It’s been over a month since I last posted; it feels like forever.
We’re weeks away from moving. I’m doing the hard things now, like getting rid of some favorite furniture and sending my piano off to a friend for “babysitting” until my daughter is in a stable enough living space to house it. I’m not one who is really attached to things, but some things are harder to set aside than others. The kids’ bedrooms are empty; the only things in there are in transition–either leaving for good or moving with us. Our bedroom is pretty bare (and will be extremely bare once the furniture set goes to a new home). Kitchen cabinets are empty except for what we use right now. The storage unit is full. I warned my son that this house will look very empty when he comes home in another week.
I’ve been busy with some new responsibilities with Austin Fit Magazine, helping new editor-at-large and friend Melanie Moore with writing and editing as they transition under her leadership. I love it. It’s tons of fun, extremely stimulating, and something that I hope becomes permanent.
Running…well, I’ve been up and I’ve been down. Over the last month, I progressed to running 3 days a week (once on the road and twice at Lady Bird Lake) for up to four 7-minute intervals. And then, last week, I had a setback. My ankle announced “NO” and I made a trip in to see my wonderful PT, Christine. I thought I’d been reading my body but no, I’d been pushing a bit too hard and ignoring some subtle (well, they were subtle to me) signs that I was doing too much. Signs like achiness and stiffness in the morning, general soreness, and light swelling. (Things that most of us as runners tend to ignore; think of all those runs where the first mile feels like hell and every other mile is great.) My hilly neighborhood road route was too much, even though I was feeling great while running. I got wild and crazy and ran back-to-back two days in one week after I got stuck at home, waiting for a delivery and missed my regular run date–nope, not good at all. My ankle swelled horribly, there was a painful “snap” while walking, and so I’ve been sidelined and put back in the compression sock until Tuesday. And then, regression; I’m back to four 4-minute intervals twice a week.
I posted on Facebook recently that recovery is the hardest training I’ve ever done, and I mean it. It’s such a frustrating mental exercise. It’s hard to reconcile what I’m allowed to do with what I want to do with what I used to be able to do with where I want to be in the future. This process is very lengthy, and there are very few “positives” to celebrate along the way because everything feels like less than before I was hurt. And now it looks like there’s not even a very linear progression of improvement to count on. The irony is that I have my setback right after the first week where I began to feel normal, normal in running and schedule and how my body felt. Christine tells me this is good, that it shows we’re pushing the edge of what I can do. Sigh. I can’t wait for the day when it’s my spirit, not my ankle, that determines “the edge.”

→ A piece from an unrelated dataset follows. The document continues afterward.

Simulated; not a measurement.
{"formula": "LaEu3V4O16", "space_group": "C222", "property": "magnetic ground state among collinear orders", "method": {"name": "r²SCAN", "program": "dft", "known_error": "On compounds whose moments are Eu's in our tests, it told rightly whether a magnet has a net moment or is an antiferromagnet in 40 of 65, gave a net moment to 25 of the 51 antiferromagnets, and gave moments to all 6 that have no magnetic order. Its competing phases and elements may have used any of our builds. Put on one zero, their energies agreed within 0.13 meV per atom in nine of ten, but about one magnetic run in fifty ended in another state."}, "notes": ["The moments are spins alone, and a site's is that within a sphere whose radius is about 0.4 of its atom's shortest bond.", "A label such as Eu1 counts that element's sites, in the structure's order.", "r²SCAN puts Eu's filled 4f levels too high, which narrows the gap of a compound of divalent Eu or closes it, and its volume can be 5% too small. It also binds trivalent Eu too weakly, by about 0.6 eV for each Eu atom beyond its usual error, in our test against measurement.", "Beside the open 4f shell of trivalent Ce, Eu or Yb, the gap in r²SCAN usually opens at the 4f levels, and was 4 to 8 times too narrow in our tests on five oxides."], "caution": "Some of these results are doubtful; see the notes after them.", "values": {"magnetic_order": "ferromagnetic", "kind_of_order_is_decided_in_this_method": false, "net_moment_μB_per_formula_unit": 18.0, "magnetisation_T": 0.61, "site_moments_μB": {"Eu1": 5.93, "Eu2": 5.94}, "list_of_orders": [{"order": "parallel spins", "energy_meV_per_magnetic_atom": 0}, {"order": "spins opposed in half of the Eu1–Eu2 pairs at 3.97 Å, none of the Eu2–Eu2 pairs at 6.03 Å and none at 6.15 Å", "energy_meV_per_magnetic_atom": 0.6}, {"order": "spins opposed in all of the Eu1–Eu2 pairs at 3.97 Å, none of the Eu2–Eu2 pairs at 6.03 Å and none at 6.15 Å", "energy_meV_per_magnetic_atom": 0.7}]}, "structure": {"cell": {"a": 6.409, "b": 10.3, "c": 10.356}, "sites": [["La", "2a", 0, 0, 0], ["Eu", "2c", 0.5, 0, 0.5], ["Eu", "4k", 0.25, 0.25, 0.2532], ["V", "2b", 0, 0.5, 0], ["V", "2d", 0, 0, 0.5], ["V", "4k", 0.25, 0.25, 0.7429], ["O", "8l", 0.0788, 0.1608, 0.8325], ["O", "8l", 0.078, 0.3412, 0.655], ["O", "8l", 0.1664, 0.408, 0.091], ["O", "8l", 0.1702, 0.0901, 0.4096]], "relaxed_in": "r²SCAN", "starting_structure": "a guess, made by putting other elements into another crystal's structure, and relaxing or resizing it with learned potentials"}, "ground_state": {"method": "r²SCAN", "program": "dft", "energy_above_hull_meV_per_atom": 4}, "notes_on_the_results": {"notes": ["By their coarse meshes of k-points, the list's energies can be several meV off.", "The lowest orders that were compared lie within 1 meV per magnetic atom of each other, so in this method the crystal would order only below about 10 K, if at all, unless other pairs of spins couple more strongly.", "Its Eu has a moment of about 6 μB, which marks it as trivalent, or nearly so. The real trivalent ion has no moment in its ground state, since its orbital moment, which is left out here, cancels its spin. r²SCAN also puts its one empty majority-spin 4f level at or just above the Fermi level, which closes any real gap or makes it far too narrow.", "The magnetic order is undecided, since the lowest states are too close to rank with confidence. One of them has opposed spins and no net moment, and the values are for another.", "This is the lowest state found from 11 collinear starts. The list's distances and energies, per Eu, are from rougher runs with fewer k-points, on the structure relaxed from parallel spins. With the full k-points, and relaxed only where that promised a gain, the best other state (spins opposed in none of the Eu1–Eu2 pairs at 3.97 Å, none of Eu2–Eu2 at 6.03 Å and all at 6.15 Å) lies 0.2 meV per Eu higher. In the rougher runs, an opposed order at +1.7 meV per Eu has a gap in r²SCAN that is 0.07 eV wider than parallel spins'. The list leaves out further states, from +0.7 up."]}}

I allowed myself 24-hours of pity party (and my walking partner Dr. Stephanie sure got an earful of it), so that’s done. I think I’ll take my bike in for a cleaning and tune-up next week and start hitting the veloway for a little something different. I need a schedule change up, something to do other than aqua jogging and walking on those non-running days. And I’m really looking forward to all the flat, new running routes that will be outside my front door in just 3 weeks.